Using the extract on the Indiana equipment exemption, answer these short questions.
1. What was the transportation equipment in Cave Stone held to be essential to?
2. At what time does the production or processing of the stone end?
3. Which packing materials would be exempt under an approach focusing on the actual end product marketed?

### Selected extract
....

The Indiana Tax Court has addressed the question of what constitutes a manufacturing operation. In General Motors Corp. v. Indiana Dep't of State Revenue, 578 N.E.2d 399, 401 (Ind. Tax Ct. 1991), the Court provided:
The double direct standard, expressed in the statutory language emphasized above, is the touchstone of the equipment exemption from sales/use tax. In Indiana Department of State Revenue v. Cave Stone, Inc. (1983), Inc [sic]., 457 N.E.2d 520, the seminal case interpreting the double direct standard, the Indiana Supreme Court recognized the essential and integral test to determine whether the double direct standard is met. The court held the transportation equipment at issue was both essential to transforming crude stone into a marketable product and integral to "the ongoing process of transformation." Id. at 524.
The court's inquiry focused on the production process itself, defining it broadly to encompass all the production steps involved in transforming work in process into a finished marketable product:
The [equipment exemption] statute circumscribes all of the operations or processes by which the finished product is derived. Thus, we find that the production or processing of the stone begins at the time of the initial stripping, drilling, and blasting at the quarry and ends at the time the stone is stockpiled. The production process is continuous and indivisible.
(Emphasis added).
The Court further provided:
The Department erroneously draws an artificial and arbitrary boundary based on the first marketable product to emerge rather than drawing the more logical line based on the actual end product produced. Under an approach focusing on the actual end product marketed, GM's packing materials used to transport component parts sold to non-GM manufacturers and those used to transport finished replacement parts would still be taxed. On the other hand, packing materials used to transport work in process parts from GM's component plants to GM's assembly plants would be exempt as an essential and integral part of GM's integrated production process of manufacturing finished automobiles. Finally, a determination that an integrated production process ends upon the completion of the actual end product marketed (the most marketable product) is wholly consistent with the legislative purposes of the exemption statutes to encourage industrial growth and to avoid tax pyramiding.

....

### Input data

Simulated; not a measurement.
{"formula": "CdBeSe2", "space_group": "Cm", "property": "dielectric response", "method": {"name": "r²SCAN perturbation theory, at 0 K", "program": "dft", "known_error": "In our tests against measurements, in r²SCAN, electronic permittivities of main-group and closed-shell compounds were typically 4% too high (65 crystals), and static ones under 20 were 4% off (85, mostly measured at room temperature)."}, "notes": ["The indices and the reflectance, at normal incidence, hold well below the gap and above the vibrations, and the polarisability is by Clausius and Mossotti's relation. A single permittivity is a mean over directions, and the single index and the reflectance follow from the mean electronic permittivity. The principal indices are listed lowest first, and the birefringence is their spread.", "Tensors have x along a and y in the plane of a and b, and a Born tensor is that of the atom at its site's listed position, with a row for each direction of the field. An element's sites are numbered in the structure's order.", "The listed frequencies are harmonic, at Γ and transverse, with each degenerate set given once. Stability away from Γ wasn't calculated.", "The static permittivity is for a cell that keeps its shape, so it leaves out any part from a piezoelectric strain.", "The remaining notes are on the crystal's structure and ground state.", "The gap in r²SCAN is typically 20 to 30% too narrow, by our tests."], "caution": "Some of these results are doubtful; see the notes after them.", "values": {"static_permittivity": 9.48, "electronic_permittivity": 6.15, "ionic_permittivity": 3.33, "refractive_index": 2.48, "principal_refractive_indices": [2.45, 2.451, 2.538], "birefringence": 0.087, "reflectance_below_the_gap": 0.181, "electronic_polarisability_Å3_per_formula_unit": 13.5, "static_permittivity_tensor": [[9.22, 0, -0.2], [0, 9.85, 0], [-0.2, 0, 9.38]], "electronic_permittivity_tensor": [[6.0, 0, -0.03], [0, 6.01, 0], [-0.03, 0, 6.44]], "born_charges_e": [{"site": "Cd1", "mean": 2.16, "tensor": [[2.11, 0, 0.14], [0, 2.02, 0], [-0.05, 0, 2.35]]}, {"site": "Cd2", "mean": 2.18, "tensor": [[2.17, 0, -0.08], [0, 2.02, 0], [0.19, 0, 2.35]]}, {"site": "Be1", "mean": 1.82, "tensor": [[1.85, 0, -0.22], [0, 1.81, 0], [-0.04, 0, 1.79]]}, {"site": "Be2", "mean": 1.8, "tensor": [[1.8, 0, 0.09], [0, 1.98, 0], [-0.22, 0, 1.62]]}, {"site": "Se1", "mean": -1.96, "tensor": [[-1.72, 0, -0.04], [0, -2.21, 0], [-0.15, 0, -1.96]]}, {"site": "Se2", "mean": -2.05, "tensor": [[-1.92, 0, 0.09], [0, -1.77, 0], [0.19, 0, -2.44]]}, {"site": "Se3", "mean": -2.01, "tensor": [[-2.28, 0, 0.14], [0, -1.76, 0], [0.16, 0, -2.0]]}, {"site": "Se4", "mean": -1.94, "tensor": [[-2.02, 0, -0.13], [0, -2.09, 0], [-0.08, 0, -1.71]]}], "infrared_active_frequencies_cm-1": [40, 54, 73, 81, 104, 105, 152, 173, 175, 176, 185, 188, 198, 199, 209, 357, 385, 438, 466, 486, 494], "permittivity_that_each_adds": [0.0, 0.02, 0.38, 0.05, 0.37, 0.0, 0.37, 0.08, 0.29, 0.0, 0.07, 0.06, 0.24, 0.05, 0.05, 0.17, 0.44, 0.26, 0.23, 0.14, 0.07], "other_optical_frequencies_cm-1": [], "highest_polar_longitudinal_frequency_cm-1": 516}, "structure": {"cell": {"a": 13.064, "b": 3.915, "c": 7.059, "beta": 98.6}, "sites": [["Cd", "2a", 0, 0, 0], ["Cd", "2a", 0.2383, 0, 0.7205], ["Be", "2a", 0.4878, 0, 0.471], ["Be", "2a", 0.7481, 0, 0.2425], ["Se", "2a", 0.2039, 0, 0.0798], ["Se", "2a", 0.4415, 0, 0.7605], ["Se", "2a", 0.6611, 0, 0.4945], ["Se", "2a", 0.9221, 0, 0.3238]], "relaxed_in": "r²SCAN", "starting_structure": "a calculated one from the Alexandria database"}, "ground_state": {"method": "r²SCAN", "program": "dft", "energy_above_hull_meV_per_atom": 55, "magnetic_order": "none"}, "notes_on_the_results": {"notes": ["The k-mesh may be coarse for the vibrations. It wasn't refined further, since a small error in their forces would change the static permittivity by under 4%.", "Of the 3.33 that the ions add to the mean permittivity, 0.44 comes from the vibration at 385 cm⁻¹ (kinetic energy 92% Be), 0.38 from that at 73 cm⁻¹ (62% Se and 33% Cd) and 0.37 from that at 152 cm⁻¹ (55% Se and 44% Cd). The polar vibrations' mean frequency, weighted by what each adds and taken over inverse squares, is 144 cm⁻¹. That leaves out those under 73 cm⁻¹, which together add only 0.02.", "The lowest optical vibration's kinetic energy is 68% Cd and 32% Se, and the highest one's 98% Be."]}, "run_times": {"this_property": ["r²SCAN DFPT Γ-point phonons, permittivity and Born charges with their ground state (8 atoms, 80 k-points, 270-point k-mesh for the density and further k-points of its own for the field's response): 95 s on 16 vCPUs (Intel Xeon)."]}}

....

### Solution below
1. Transforming crude stone into a marketable product.
2. At the time the stone is stockpiled.
3. Those used to transport work in process parts from GM's component plants to GM's assembly plants.